Mendeley — a tool designed to help you share, organise and discover research papers — has entered the DataTEL Challenge and released a huge data set of 4.8M records. One of the data files contains the libraries of 50,000 Mendeley users. With this file I split it into 250,000-line chunks using the Mac Terminal command:
split -l 250000 libraries
I was then able to create a script to process each line of the (several) files and insert them into a PostgreSQL database. I had to do this in chunks, as I kept hitting memory and timeout issues due to the number of lines! Finally, after a good few hours, I had the records in a database. My next step was to find all of the papers that had been stored in more than one users’ library. After all, if only one user has it in their library its not worth doing any further calculation on! The result was a subset of 596,739 records. With this I exported the data to a CSV file which could be opened in Microsoft Excel.
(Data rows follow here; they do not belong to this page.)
DFT results

Task: estimate the r²SCAN on r²SCAN+rVV10 geometries result for a free-standing (101) slab of polar orthorhombic (Pca21) Hf$_{0.5}$Zr$_{0.5}$O$_2$ with 8 cation layers (polar axis c, Hf and Zr in alternate planes, at -3% biaxial strain, with 1 × (OH⁻ added on the positive face and H⁺ added on the negative face) per 35 Å² cell) (remark: not checked against measurements).
Answer: surface energy per unit area (mean of both faces, relative to the equally strained crystal and free H2O at 0 K) 1.13 J/m^2, energy relative to the bulk monoclinic (P21/c) phase without strain and free H2O at 0 K 450.2 meV per cation and energy of the equally strained parent crystal relative to the unstrained bulk monoclinic (P21/c) phase 145.3 meV per cation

Simulation summary

Calculations on the LaYGeSe (11-20) surface (R3m) (6.3 Å film) with hybrid DFT (HSE06) yield a calculated VBM–CBM gap of 0.0 eV.
With DFT (PBEsol), we obtain for CsRbMn<sub>2</sub>Br<sub>6</sub> (P-6m2) (remark: not the ground state) a m<sub>e</sub>* of 1.30 m0.
Calculations on a neutral Ti antisite on the Al site in TiCu<sub>2</sub>Al (P2/m) (36-atom cell, from the pure elements) with DFT (r2SCAN) yield a defect formation energy of 0.3 eV.
With r2SCAN+D3(BJ), we obtain for the (110) surface of Ga2PSb (I-42d) (12.3 Å film) an E<sub>vac</sub> − E<sub>VBM</sub> of 5.1 eV.
Calculations on the VRuRhZn (110) surface (F-43m) (4.2 Å film) with HISS+SOC yield a vacuum work function of 4.8 eV.
With hybrid DFT (HSE06), we obtain for substitutional Al on the Si site (next to 6 Co, 1 Mo and 6 Si) in MoCo<sub>3</sub>Si<sub>4</sub> (R3) (1 in 16) (remark: doubtful: it includes the strain energy of another functional's geometry) a substitution energy of 0.2 eV.
With DFT (r2SCAN), we obtain for the (001) surface of La8Al2Ge (C2/m) (13.4 Å film) an average distance from each atom to its closest neighbor of 3.153 Å, a distance between the top and bottom atomic planes of the slab of 12.37 Å and a separation of the closest pair of atoms of 3.059 Å.
With HSE06@PBE, we obtain for the Ga<sub>5</sub>PAs<sub>4</sub> (100) surface (Imm2) (7.9 Å film) an electron affinity (EA) of 3.7 eV.
Calculations on the (100) surface of Ca2B2SiO7 (P-421m) (7.1 Å film) with DFT (r2SCAN) yield a surface energy of 0.9 J m⁻².
With vdW-DF2, we obtain for the BaAg<sub>4</sub>Sb<sub>2</sub> (100) surface (P4<sub>2</sub>/mnm) (12.7 Å film) an average DOS within approximately ±0.2 eV of the Fermi level of 0.283 states/eV per atom.
With hybrid DFT (HSE06), we obtain for Zn<sub>6</sub>SeTe<sub>5</sub> (Pm) a calculated widest gap in the density of states around E<sub>F</sub> of 1.905 eV and a calculated electronic gap between occupied and empty levels of 1.905 eV.
Calculations on IrRh2Pt (P4/mmm) with PET-OMAD-S (machine-learned potential) (remark: without LO-TO splitting) yield a maximum zone-center phonon frequency (no LO-TO splitting) of 227 cm^-1.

1. orthorhombic K2V2Br5Cl (space group Amm2): r²SCAN+rVV10 (remark: not the ground state; doubtful) hole eff. mass (directional harmonic avg.) 2.625 m0
2. Cs2Ge2O3 (space group R-3m): MACE-MPA-0 (machine-learned potential) compression modulus 24 GPa
3. rhombohedral thallium tin triiodide (space group R-3): rVV10 compression modulus 17 GPa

From my reading, I found that my edge list depicted a multimodal affiliation network (a combination of users and papers) which I could convert to a unimodal network using a PivotTable and SUMPRODUCT(). An example can be found here under the Serious Eats Affiliation Matrix Example. With that new data set I was able to save it as an open matrix which could then be imported into NodeXL. I now had 159 papers as vertices, and a total of 3,490 edges showing relationships between papers that had been saved by the same users. For example, if Paper A was saved by User X and User X also had saved Paper B there would be a relationship created.
I’ve managed to come up with two networks so far, albeit randomly. I was just pleased to have my data.